Restate every line of the material, word for word.
=== Begin Enclosure ===
Relaxed structures: HfCoGe

Films of HfCoGe with (001) faces were cut to different thicknesses. Each has the bulk's composition, and bare surfaces. The in-plane lattice was held at the bulk's, and all atoms relaxed.

The (001) surface of HfCoGe (Pnma), 3.6 Å film, relaxed in r2SCAN:
6
Lattice="6.4541 0 0 0 3.8914 0 0 0 15.828" pbc="T T F"
Hf 0.254 0.973 6.829
Ge 4.463 2.919 6.864
Co 2.091 2.919 7.675
Co 4.363 0.973 8.153
Ge 1.991 0.973 8.964
Hf 6.2 2.919 8.999

The (001) surface of HfCoGe (Pnma), 3.6 Å film, relaxed in PBEsol:
6
Lattice="6.4098 0 0 0 3.872 0 0 0 15.828" pbc="T T F"
Hf 0.308 0.968 6.845
Ge 4.405 2.904 6.842
Co 2.079 2.904 7.677
Co 4.331 0.968 8.151
Ge 2.005 0.968 8.986
Hf 6.102 2.904 8.983

The (001) surface of HfCoGe (Pnma), 7.1 Å film, relaxed in r2SCAN:
12
Lattice="6.4541 0 0 0 3.8914 0 0 0 19.3851" pbc="T T F"
Hf 6.317 0.973 6.783
Co 1.657 2.919 7.238
Ge 4.202 2.919 7.27
Ge 2.257 0.973 8.394
Co 4.789 0.973 8.671
Hf 0.141 2.919 9.23
Hf 3.369 2.919 10.155
Co 1.561 0.973 10.714
Ge 5.484 0.973 10.991
Ge 0.974 2.919 12.115
Co 4.884 2.919 12.147
Hf 3.09 0.973 12.602

The (001) surface of HfCoGe (Pnma), 7.1 Å film, relaxed in PBEsol:
12
Lattice="6.4098 0 0 0 3.872 0 0 0 19.3851" pbc="T T F"
Hf 0.106 0.968 6.758
Ge 4.43 2.904 7.095
Co 1.991 2.904 7.436
Co 4.332 0.968 8.437
Ge 1.955 0.968 8.726
Hf 0.006 2.904 9.178
Hf 3.211 2.904 10.207
Ge 5.16 0.968 10.659
Co 1.127 0.968 10.948
Co 5.196 2.904 11.949
Ge 1.225 2.904 12.29
Hf 3.311 0.968 12.628

The (001) surface of HfCoGe (Pnma), 10.7 Å film, relaxed in r2SCAN:
18
Lattice="6.4541 0 0 0 3.8914 0 0 0 22.9422" pbc="T T F"
Hf 6.411 0.973 6.77
Ge 4.428 2.919 7.065
Co 2.015 2.919 7.501
Co 4.243 0.973 8.437
Ge 1.833 0.973 8.74
Hf 6.376 2.919 9.227
Hf 3.209 2.919 10.075
Ge 5.036 0.973 10.73
Co 0.959 0.973 10.994
Co 5.495 2.919 11.948
Ge 1.418 2.919 12.212
Hf 3.245 0.973 12.867
Hf 0.079 0.973 13.715
Ge 4.621 2.919 14.202
Co 2.211 2.919 14.505
Co 4.439 0.973 15.441
Ge 2.027 0.973 15.877
Hf 0.043 2.919 16.172

The (001) surface of HfCoGe (Pnma), 10.7 Å film, relaxed in PBEsol:
18
Lattice="6.4098 0 0 0 3.872 0 0 0 22.9422" pbc="T T F"
Hf 0.007 0.968 6.785
Ge 4.389 2.904 7.083
Co 1.986 2.904 7.501
Co 4.213 0.968 8.434
Ge 1.832 0.968 8.764
Hf 6.327 2.904 9.223
Hf 3.179 2.904 10.108
Ge 5.004 0.968 10.717
Co 0.957 0.968 10.997
Co 5.453 2.904 11.945
Ge 1.406 2.904 12.225
Hf 3.231 0.968 12.834
Hf 0.082 0.968 13.719
Ge 4.577 2.904 14.179
Co 2.196 2.904 14.509
Co 4.424 0.968 15.441
Ge 2.02 0.968 15.859
Hf 6.403 2.904 16.157

The (001) surface of HfCoGe (Pnma), 14.2 Å film, relaxed in r2SCAN:
24
Lattice="6.4541 0 0 0 3.8914 0 0 0 26.4993" pbc="T T F"
Hf 6.448 0.973 6.773
Ge 4.455 2.919 7.073
Co 2.037 2.919 7.489
Co 4.285 0.973 8.431
Ge 1.871 0.973 8.739
Hf 6.415 2.919 9.232
Hf 3.248 2.919 10.072
Ge 5.061 0.973 10.729
Co 0.972 0.973 10.99
Co 5.573 2.919 11.95
Ge 1.501 2.919 12.223
Hf 3.314 0.973 12.892
Hf 0.087 0.973 13.607
Ge 4.728 2.919 14.276
Co 2.346 2.919 14.549
Co 4.2 0.973 15.509
Ge 1.834 0.973 15.771
Hf 0.021 2.919 16.428
Hf 3.188 2.919 17.267
Ge 5.098 0.973 17.761
Co 1.058 0.973 18.068
Co 5.264 2.919 19.01
Ge 1.228 2.919 19.427
Hf 3.22 0.973 19.726

The (001) surface of HfCoGe (Pnma), 14.2 Å film, relaxed in PBEsol:
24
Lattice="6.4098 0 0 0 3.872 0 0 0 26.4993" pbc="T T F"
Hf 0.026 0.968 6.795
Ge 4.413 2.904 7.092
Co 2.009 2.904 7.5
Co 4.257 0.968 8.439
Ge 1.867 0.968 8.764
Hf 6.364 2.904 9.235
Hf 3.217 2.904 10.099
Ge 5.031 0.968 10.726
Co 0.976 0.968 10.999
Co 5.52 2.904 11.953
Ge 1.483 2.904 12.237
Hf 3.296 0.968 12.876
Hf 0.091 0.968 13.623
Ge 4.688 2.904 14.262
Co 2.315 2.904 14.547
Co 4.181 0.968 15.5
Ge 1.826 0.968 15.773
Hf 0.012 2.904 16.4
Hf 3.159 2.904 17.265
Ge 5.072 0.968 17.735
Co 1.052 0.968 18.06
Co 5.214 2.904 19
Ge 1.208 2.904 19.407
Hf 3.231 0.968 19.704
=== End Enclosure ===
ANSWER:
Relaxed structures: HfCoGe

Films of HfCoGe with (001) faces were cut to different thicknesses. Each has the bulk's composition, and bare surfaces. The in-plane lattice was held at the bulk's, and all atoms relaxed.

The (001) surface of HfCoGe (Pnma), 3.6 Å film, relaxed in r2SCAN:
6
Lattice="6.4541 0 0 0 3.8914 0 0 0 15.828" pbc="T T F"
Hf 0.254 0.973 6.829
Ge 4.463 2.919 6.864
Co 2.091 2.919 7.675
Co 4.363 0.973 8.153
Ge 1.991 0.973 8.964
Hf 6.2 2.919 8.999

The (001) surface of HfCoGe (Pnma), 3.6 Å film, relaxed in PBEsol:
6
Lattice="6.4098 0 0 0 3.872 0 0 0 15.828" pbc="T T F"
Hf 0.308 0.968 6.845
Ge 4.405 2.904 6.842
Co 2.079 2.904 7.677
Co 4.331 0.968 8.151
Ge 2.005 0.968 8.986
Hf 6.102 2.904 8.983

The (001) surface of HfCoGe (Pnma), 7.1 Å film, relaxed in r2SCAN:
12
Lattice="6.4541 0 0 0 3.8914 0 0 0 19.3851" pbc="T T F"
Hf 6.317 0.973 6.783
Co 1.657 2.919 7.238
Ge 4.202 2.919 7.27
Ge 2.257 0.973 8.394
Co 4.789 0.973 8.671
Hf 0.141 2.919 9.23
Hf 3.369 2.919 10.155
Co 1.561 0.973 10.714
Ge 5.484 0.973 10.991
Ge 0.974 2.919 12.115
Co 4.884 2.919 12.147
Hf 3.09 0.973 12.602

The (001) surface of HfCoGe (Pnma), 7.1 Å film, relaxed in PBEsol:
12
Lattice="6.4098 0 0 0 3.872 0 0 0 19.3851" pbc="T T F"
Hf 0.106 0.968 6.758
Ge 4.43 2.904 7.095
Co 1.991 2.904 7.436
Co 4.332 0.968 8.437
Ge 1.955 0.968 8.726
Hf 0.006 2.904 9.178
Hf 3.211 2.904 10.207
Ge 5.16 0.968 10.659
Co 1.127 0.968 10.948
Co 5.196 2.904 11.949
Ge 1.225 2.904 12.29
Hf 3.311 0.968 12.628

The (001) surface of HfCoGe (Pnma), 10.7 Å film, relaxed in r2SCAN:
18
Lattice="6.4541 0 0 0 3.8914 0 0 0 22.9422" pbc="T T F"
Hf 6.411 0.973 6.77
Ge 4.428 2.919 7.065
Co 2.015 2.919 7.501
Co 4.243 0.973 8.437
Ge 1.833 0.973 8.74
Hf 6.376 2.919 9.227
Hf 3.209 2.919 10.075
Ge 5.036 0.973 10.73
Co 0.959 0.973 10.994
Co 5.495 2.919 11.948
Ge 1.418 2.919 12.212
Hf 3.245 0.973 12.867
Hf 0.079 0.973 13.715
Ge 4.621 2.919 14.202
Co 2.211 2.919 14.505
Co 4.439 0.973 15.441
Ge 2.027 0.973 15.877
Hf 0.043 2.919 16.172

The (001) surface of HfCoGe (Pnma), 10.7 Å film, relaxed in PBEsol:
18
Lattice="6.4098 0 0 0 3.872 0 0 0 22.9422" pbc="T T F"
Hf 0.007 0.968 6.785
Ge 4.389 2.904 7.083
Co 1.986 2.904 7.501
Co 4.213 0.968 8.434
Ge 1.832 0.968 8.764
Hf 6.327 2.904 9.223
Hf 3.179 2.904 10.108
Ge 5.004 0.968 10.717
Co 0.957 0.968 10.997
Co 5.453 2.904 11.945
Ge 1.406 2.904 12.225
Hf 3.231 0.968 12.834
Hf 0.082 0.968 13.719
Ge 4.577 2.904 14.179
Co 2.196 2.904 14.509
Co 4.424 0.968 15.441
Ge 2.02 0.968 15.859
Hf 6.403 2.904 16.157

The (001) surface of HfCoGe (Pnma), 14.2 Å film, relaxed in r2SCAN:
24
Lattice="6.4541 0 0 0 3.8914 0 0 0 26.4993" pbc="T T F"
Hf 6.448 0.973 6.773
Ge 4.455 2.919 7.073
Co 2.037 2.919 7.489
Co 4.285 0.973 8.431
Ge 1.871 0.973 8.739
Hf 6.415 2.919 9.232
Hf 3.248 2.919 10.072
Ge 5.061 0.973 10.729
Co 0.972 0.973 10.99
Co 5.573 2.919 11.95
Ge 1.501 2.919 12.223
Hf 3.314 0.973 12.892
Hf 0.087 0.973 13.607
Ge 4.728 2.919 14.276
Co 2.346 2.919 14.549
Co 4.2 0.973 15.509
Ge 1.834 0.973 15.771
Hf 0.021 2.919 16.428
Hf 3.188 2.919 17.267
Ge 5.098 0.973 17.761
Co 1.058 0.973 18.068
Co 5.264 2.919 19.01
Ge 1.228 2.919 19.427
Hf 3.22 0.973 19.726

The (001) surface of HfCoGe (Pnma), 14.2 Å film, relaxed in PBEsol:
24
Lattice="6.4098 0 0 0 3.872 0 0 0 26.4993" pbc="T T F"
Hf 0.026 0.968 6.795
Ge 4.413 2.904 7.092
Co 2.009 2.904 7.5
Co 4.257 0.968 8.439
Ge 1.867 0.968 8.764
Hf 6.364 2.904 9.235
Hf 3.217 2.904 10.099
Ge 5.031 0.968 10.726
Co 0.976 0.968 10.999
Co 5.52 2.904 11.953
Ge 1.483 2.904 12.237
Hf 3.296 0.968 12.876
Hf 0.091 0.968 13.623
Ge 4.688 2.904 14.262
Co 2.315 2.904 14.547
Co 4.181 0.968 15.5
Ge 1.826 0.968 15.773
Hf 0.012 2.904 16.4
Hf 3.159 2.904 17.265
Ge 5.072 0.968 17.735
Co 1.052 0.968 18.06
Co 5.214 2.904 19
Ge 1.208 2.904 19.407
Hf 3.231 0.968 19.704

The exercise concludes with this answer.